During this time, he led banks in small towns and large cities. He also developed his desire to help educate bankers which led to his new career as Executive Director of the Graduate School of Banking at LSU.

His career in banking led him to each of the grand divisions of Tennessee and Atlanta.

After graduating from the University of Tennessee in 1972 in industrial engineering, John moved to Atlanta and joined the management training program at the Citizens and Southern National Bank. In 1974, he joined The Citizens National Bank of Athens, Tennessee. This experience gave him a great appreciation for community banking.

He left Athens to join United Citizens Bank of Cheatham County in Ashland City, Tennessee.

The board of directors of this bank reached out to him after their president had been removed by the banking regulators. John and his wife, Nancy, turned this bank around and put together a group of investors to buy the bank.

After operating the bank successfully for several years, they sold the bank to Commerce Union Bank in Nashville. This bank was then bought by Sovran Bank in Virginia.

Sovran Bank wanted a strong presence across Tennessee, but had no offices in Knoxville. Because John had been a successful banker in Knoxville and knew the market, Sovran asked him to open banking offices for them there.

He successfully opened two offices including the iconic Sovran Center on Main Avenue. This bank was subsequently acquired by Bank of America and the building on Main Avenue now bears that name.

In 1997, John and Nancy moved to Clinton to start a local bank for Clinton and Anderson County.

They found organizing directors and sold $4.4 million of stock in the bank. The bank opened in March, 1989. This bank was quite successful growing to over $90 million in assets.

In 2012, a group of investors from Wilson County purchased the bank in order to open offices in Mt. Juliet, Lebanon and Smyrna. This sale was quite advantageous for Clinton.
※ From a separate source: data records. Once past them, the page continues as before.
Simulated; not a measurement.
{"formula": "LaPd6Zn", "space_group": "P4/mmm", "property": "electric field gradients and quadrupole couplings", "method": {"name": "r²SCAN", "program": "our DFT code", "known_error": "In our tests on 74 crystals, 83 quadrupole couplings of various elements lay typically 10% from the measured ones, and within 25% four times in five, though small ones can be far off."}, "notes": ["The gradients are for atoms at rest. Vzz is the tensor's principal value of largest size. A coupling is the size of eQVzz/h, for the isotope's tabulated quadrupole moment Q (Stone, IAEA, INDC(NDS)-0833, 2021). A site's number counts its element's sites in the structure's order."], "caution": "Some of these results are doubtful; see the notes after them.", "values": {"sites": {"La": {"Vzz_1e21_V_per_m2": -1.77, "asymmetry": 0.0, "Vzz_axis": "along c", "isotope": "139La", "quadrupole_coupling_size_MHz": 8.81, "highest_NQR_line_MHz": 1.89}, "Pd1": {"Vzz_1e21_V_per_m2": -15.1, "asymmetry": 0.0, "isotope": "105Pd", "quadrupole_coupling_size_MHz": 242, "highest_NQR_line_MHz": 72.5}, "Pd2": {"Vzz_1e21_V_per_m2": 0.21, "asymmetry": 0.0, "isotope": "105Pd", "quadrupole_coupling_size_MHz": 3.3, "highest_NQR_line_MHz": 0.989}, "Pd3": {"Vzz_1e21_V_per_m2": -7.71, "asymmetry": 0.52, "isotope": "105Pd", "quadrupole_coupling_size_MHz": 123, "highest_NQR_line_MHz": 35.2}, "Zn": {"Vzz_1e21_V_per_m2": -0.7, "asymmetry": 0.0, "isotope": "67Zn", "quadrupole_coupling_size_MHz": 2.05, "highest_NQR_line_MHz": 0.616}}}, "structure": {"cell": {"a": 4.165, "c": 7.668}, "sites": [["La", "1a", 0, 0, 0], ["Pd", "1c", 0.5, 0.5, 0], ["Pd", "1d", 0.5, 0.5, 0.5], ["Pd", "4i", 0, 0.5, 0.2766], ["Zn", "1b", 0, 0, 0.5]], "relaxed_in": "r²SCAN", "starting_structure": "a calculated one from the Alexandria database"}, "ground_state": {"method": "r²SCAN", "program": "our DFT code", "energy_above_hull_meV_per_atom": 64, "magnetic_order": "none"}, "notes_on_the_results": {"notes": ["At La, a coarser mesh of k-points changes the gradient by 8%.", "The gradient at Pd1, Pd2 and Pd3 is what is left of large parts that cancel. In our repeats of gradients over 0.3 × 10²¹ V/m² that passed our other checks, our DFT code's and VASP's sizes differed by over a quarter at 3 of 36 sites of Pd and 12 of 55 of Pt.", "At Pd1, Pd2, Pd3 and Zn, a coarser mesh of k-points may change the gradient by up to a quarter, or by 0.04 × 10²¹ V/m² where it is small."]}, "run_times": {"this_property": ["Our DFT code, r²SCAN single point with electric field gradients (8 atoms, 3,072 k-points): 14 s on 16 vCPUs (AMD EPYC).", "Our DFT code, r²SCAN single point with electric field gradients (8 atoms, 1,440 k-points): 34 s on 4 vCPUs (AMD EPYC).", "Together these used 6.0 vCPU-minutes."]}}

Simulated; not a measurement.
{"formula": "CoNiSi4", "space_group": "P4/mmm", "property": "pair of antisites", "of": {"defect": "Co and Ni on each other's sites", "charge": 0}, "method": {"name": "r²SCAN supercell, relaxed in a fixed cell", "program": "dft", "known_error": "It wasn't checked against measurement; in seven tests a larger cell changed it by up to 0.34 eV, and may change it by more where the two atoms aren't neighbours or leave their sites."}, "notes": ["Two nearby atoms of unlike elements, from among Co, Ni and Si, were exchanged in a supercell of 60 atoms that repeats every 10.0 Å, and all atoms were relaxed in the fixed cell."], "structure": {"cell": {"a": 3.773, "c": 5.33}, "sites": [["Co", "1a", 0, 0, 0], ["Ni", "1d", 0.5, 0.5, 0.5], ["Si", "4i", 0, 0.5, 0.2458]], "relaxed_in": "r²SCAN", "starting_structure": "an ordered model of a disordered alloy, made by putting other elements into a structure from the Materials Project or the Crystallography Open Database and relaxing it with the learned potential PET-OMat"}, "values": {"energy_to_exchange_two_nearby_atoms_eV": 0.04}, "ground_state": {"method": "r²SCAN", "program": "dft", "energy_above_hull_meV_per_atom": 0, "magnetic_order": "none"}, "notes_on_the_results": {"notes": ["The cheapest pair is Co–Ni (3.77 Å), whose exchange takes 0.04 eV.", "The mean distance to the atoms that were nearest to each site goes from 2.30 to 2.32 Å with Ni on Co's site (8 Si) and from 2.32 to 2.30 Å with Co on Ni's site (8 Si).", "A learned potential (PET-OMat) gave DFT its first guess, and found no other low minimum by pushing the atoms around this pair, leaving aside any in which it goes back. Further pairs were relaxed only with that potential, which puts Ni–Si (2.32 Å) and Co–Si (2.30 Å) higher, though it can misrank them."]}, "run_times": {"this_property": ["The learned potential PET-OMat, relaxations of a supercell with an antisite pair (60 atoms, 3 defect positions): 24 s on 16 vCPUs (AMD EPYC).", "r²SCAN relaxation in a fixed cell, 2 runs (60 atoms, 3×3×3 k-mesh, 4 steps): 51 to 61 s each on 16 vCPUs (AMD EPYC).", "r²SCAN single point, 3 runs (60 atoms): from 60 s (3×3×3 k-mesh, spin-polarised) to 4.0 min (192 k-points) on 16 vCPUs (AMD EPYC), summing to 6.5 min.", "r²SCAN single point, 2 runs (6 atoms): 5 s (270 k-points) and 9 s (1,920 k-points) on 4 vCPUs (AMD EPYC).", "Together these used 2.3 vCPU-hours.", "Its runs, timed or not, include those on the perfect crystal."]}}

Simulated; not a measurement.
{"formula": "MgIr2Al", "space_group": "P4/mmm", "property": "Mössbauer parameters", "of": {"nucleus": "193Ir"}, "method": {"name": "r²SCAN", "program": "our DFT code", "known_error": "In our tests its isomer shifts missed 7 measured ones by 0.12 mm/s on average, of a range of 2.5, but none was in an alloy."}, "notes": ["The parameters are for atoms at rest. They are calculated with harder PAW data than usual. Velocities are for the γ ray of 73 keV. The splitting has the sign of eQVzz, for the ground level's tabulated quadrupole moment Q of +751 mb (Stone, IAEA, INDC(NDS)-0833, 2021).", "The isomer shift is against Ir metal, from the density at the nucleus by a straight line that is fitted to the measured shifts of 7 sites. So few sites make the known error itself unsure, and five of them are complex ions, which we calculated in salts of our own choice. We have compared this nucleus's splitting with measurement in only one oxide, where they agreed.", "Spin–orbit coupling is left out, which can move the gradients at and beside Ir. In our tests it moved some heavy elements' by next to nothing, and Bi's in Bi₂Se₃ by over half.", "In our repeats, our DFT code's and VASP's largest splittings of this nucleus differed by over a quarter in 8 of 34 crystals."], "caution": "The crystal's structure or ground state is in some doubt; see the notes after the results.", "structure": {"cell": {"a": 4.286, "c": 3.029}, "sites": [["Mg", "1a", 0, 0, 0], ["Ir", "2e", 0, 0.5, 0.5], ["Al", "1c", 0.5, 0.5, 0]], "relaxed_in": "r²SCAN", "starting_structure": "a calculated one from the Open Quantum Materials Database"}, "values": {"sites": {"Ir": {"isomer_shift_mm_per_s": -0.38}}}, "ground_state": {"method": "r²SCAN", "program": "our DFT code", "energy_above_hull_meV_per_atom": 20, "magnetic_order": "none"}, "notes_on_the_results": {"notes": ["At Ir, a coarser mesh of k-points changes the quadrupole splitting by 0.02 mm/s.", "By Löwdin's projections, Ir's d orbitals hold 8.36 electrons, and dxy + dx²−y² − (dxz + dyz)/2 − dz² is −0.14, with z along the axis of Vzz. These counts move charge from anions to cations, so they compare only between sites with like neighbours, and to about 0.03 electron. A positive imbalance makes Vzz more positive, but uneven p orbitals, which aren't counted, often outweigh it.", "The remaining notes are on the crystal's structure and ground state.", "Another structure of this formula, one from OQMD in space group P4/mmm too but with its atoms arranged differently, lies 18 meV per atom below the crystal."]}, "run_times": {"this_property": ["Our DFT code, r²SCAN single point with electric field gradients (4 atoms, 17,576 k-points, 800 eV cutoff): 29 s on 16 vCPUs (AMD EPYC).", "Our DFT code, r²SCAN single point with electric field gradients (4 atoms, 7,056 k-points, 800 eV cutoff): 77 s on 4 vCPUs (Intel Xeon).", "Our DFT code, r²SCAN single point (4 atoms, 3,630 k-points): 19 s on 4 vCPUs (Intel Xeon).", "Together these used 14 vCPU-minutes."]}}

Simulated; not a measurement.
{"formula": "RaSrMgSb2", "space_group": "Cmc2_1", "property": "Mössbauer parameters", "of": {"nucleus": "121Sb"}, "method": {"name": "r²SCAN+rVV10", "program": "dft", "known_error": "In our tests its isomer shifts missed 16 measured ones by 0.5 mm/s on average, and its quadrupole couplings missed 83 measured ones of various elements, three of them Sb's, by 10% in the median."}, "notes": ["The parameters are for atoms at rest. Velocities are for the γ ray of 37.13 keV. The coupling is eQVzz, for the ground level's tabulated quadrupole moment Q of −543 mb (Stone, IAEA, INDC(NDS)-0833, 2021). A site's number counts its element's sites in the structure's order.", "The isomer shift is against InSb, from the density at the nucleus by a straight line that is fitted to the measured shifts of 16 sites. In our tests that line put InSb itself at +0.47 mm/s, and not at zero. How well it ranks similar crystals hasn't been tested.", "Spin–orbit coupling is left out, which can move the gradients at and beside Sb. In our tests it moved some heavy elements' by next to nothing, and Bi's in Bi₂Se₃ by over half.", "The remaining notes are on the crystal's structure and ground state.", "Nearly all the compounds of Ra from which the hull is built are copies of like elements' compounds, so a missing competing phase is likelier than usual.", "Without spin–orbit coupling, a narrow gap in r²SCAN+rVV10 of a compound of Sb, Te, Hg or Tl can be too wide as well as too narrow.", "With spin–orbit coupling a gap in r²SCAN+rVV10 is usually too narrow, so it needn't be nearer the real one than the gap without."], "structure": {"cell": {"a": 4.902, "b": 19.067, "c": 7.797}, "sites": [["Ra", "4a", 0, 0.2006, 0], ["Sr", "4a", 0, 0.0229, 0.2905], ["Mg", "4a", 0, 0.4087, 0.1302], ["Sb", "4a", 0, 0.1616, 0.5407], ["Sb", "4a", 0, 0.4421, 0.504]], "relaxed_in": "r²SCAN+rVV10", "starting_structure": "a guess, made by putting other elements into another crystal's structure, with its cell estimated from like compounds, by learned potentials and a fit to DFT's volumes"}, "values": {"sites": {"Sb1": {"isomer_shift_mm_per_s": 1.22, "quadrupole_coupling_mm_per_s": 3.92, "Vzz_1e21_V_per_m2": -8.93, "asymmetry": 0.03, "Vzz_axis": "at 82° to its shortest bond (to Mg)"}, "Sb2": {"isomer_shift_mm_per_s": 1.35, "quadrupole_coupling_mm_per_s": -4.46, "Vzz_1e21_V_per_m2": 10.2, "asymmetry": 0.63, "Vzz_axis": "at 40° to its shortest bond (to Mg)"}}, "mean_isomer_shift_mm_per_s": 1.28}, "ground_state": {"method": "r²SCAN+rVV10", "program": "dft", "energy_above_hull_meV_per_atom": 0, "magnetic_order": "none"}, "notes_on_the_results": {"notes": ["By Löwdin's projections, Sb1's valence shell holds 1.57 s and 4.29 p electrons, of which the p orbital along the axis of Vzz holds 1.45 electrons, and the two across it 1.42 each on average; Sb2's valence shell holds 1.52 s and 4.22 p electrons, of which the p orbital along the axis of Vzz holds 1.39 electrons, and the two across it 1.41 each on average. These counts move charge from anions to cations, so they compare only between sites with like neighbours, and to about 0.03 electron. In our tests an imbalance of under 0.2 electron followed the gradient poorly. In a few test crystals an s electron was worth about −19 mm/s of shift, and a p electron +1."]}, "run_times": {"this_property": ["r²SCAN+rVV10 single point with electric field gradients (10 atoms, 135 k-points): 64 s on 4 vCPUs (Intel Xeon).", "r²SCAN+rVV10 single point (10 atoms, 135 k-points): 84 s on 4 vCPUs (Intel Xeon).", "Together these used 9.9 vCPU-minutes."]}}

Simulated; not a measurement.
{"formula": "Ba2PdZrSe5", "space_group": "Cmc2_1", "property": "electric field gradients and quadrupole couplings", "method": {"name": "r²SCAN+rVV10", "program": "dft", "known_error": "In our tests on 74 crystals, 83 quadrupole couplings of various elements lay typically 10% from the measured ones, and within 25% four times in five, though small ones can be far off."}, "notes": ["The gradients are for atoms at rest. Vzz is the tensor's principal value of largest size. A coupling is the size of eQVzz/h, for the isotope's tabulated quadrupole moment Q (Stone, IAEA, INDC(NDS)-0833, 2021). A site's number counts its element's sites in the structure's order."], "values": {"sites": {"Ba1": {"Vzz_1e21_V_per_m2": 5.98, "asymmetry": 0.72, "Vzz_axis": "at 68° to its shortest bond (to Se)", "isotope": "137Ba", "quadrupole_coupling_size_MHz": 34.1, "highest_NQR_line_MHz": 18.5}, "Ba2": {"Vzz_1e21_V_per_m2": -6.84, "asymmetry": 0.43, "Vzz_axis": "at 41° to its shortest bond (to Se)", "isotope": "137Ba", "quadrupole_coupling_size_MHz": 39.0, "highest_NQR_line_MHz": 20.1}, "Pd": {"Vzz_1e21_V_per_m2": null}, "Zr": {"Vzz_1e21_V_per_m2": -4.97, "asymmetry": 0.49, "isotope": "91Zr", "quadrupole_coupling_size_MHz": 21.2, "highest_NQR_line_MHz": 6.09}, "Se1": {"Vzz_1e21_V_per_m2": -17.1, "asymmetry": 0.75}, "Se2": {"Vzz_1e21_V_per_m2": -9.26, "asymmetry": 0.5}, "Se3": {"Vzz_1e21_V_per_m2": 9.71, "asymmetry": 0.73}, "Se4": {"Vzz_1e21_V_per_m2": 6.28, "asymmetry": 0.39}, "Se5": {"Vzz_1e21_V_per_m2": 25.2, "asymmetry": 0.36}}}, "structure": {"cell": {"a": 4.049, "b": 18.323, "c": 13.088}, "sites": [["Ba", "4a", 0, 0.1199, 0], ["Ba", "4a", 0, 0.1277, 0.3591], ["Pd", "4a", 0, 0.4374, 0.1058], ["Zr", "4a", 0, 0.186, 0.6852], ["Se", "4a", 0, 0.036, 0.7088], ["Se", "4a", 0, 0.3062, 0.326], ["Se", "4a", 0, 0.3054, 0.0423], ["Se", "4a", 0, 0.332, 0.6787], ["Se", "4a", 0, 0.4948, 0.9333]], "relaxed_in": "r²SCAN+rVV10", "starting_structure": "a calculated one from the Alexandria database"}, "ground_state": {"method": "r²SCAN+rVV10", "program": "dft", "energy_above_hull_meV_per_atom": 121, "magnetic_order": "none"}, "notes_on_the_results": {"notes": ["In 10²¹ V/m², Vzz comes out as −6.48 (asymmetry 0.16) at Pd. That isn't given as a value, since it's what is left of large parts that cancel, on which our codes have disagreed.", "At Zr, Se1, Se2, Se3, Se4 and Se5, a coarser mesh of k-points may change the gradient by up to a quarter, or by 0.04 × 10²¹ V/m² where it is small."]}, "run_times": {"this_property": ["r²SCAN+rVV10 single point with electric field gradients, 2 runs (18 atoms): 54 s (180 k-points) and 2.3 min (432 k-points) on 16 vCPUs (Intel Xeon)."]}}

The shareholders received over $10 million and, because this was not an acquisition by another bank, no jobs were lost in Clinton.

In fact, because Clinton serves as the back office for the bank, jobs have been added.

Jordan has been very active in banker education since 1978. He began teaching bankers at the Tennessee School of Banking at Vanderbilt by running a bank simulation model.

In 1983, the Graduate School of Banking asked him to join its faculty to teach an Asset/Liability Management Class. He continued to teach there as a case leader, course coordinator, lecturer and bank simulation administrator until 2018.

In May, 2018, the Executive Committee of the Graduate School of Banking hired John to become its Executive Director.

The Graduate School of Banking at LSU was started in 1950. It is a three year program of education for bankers.

This school is sponsored by 15 state bankers associations in cooperation with the Department of Continuing Education at LSU.

The students spend two weeks each year in residence and complete bank study problems while out of session. More than 16,000 bankers have graduated from this program.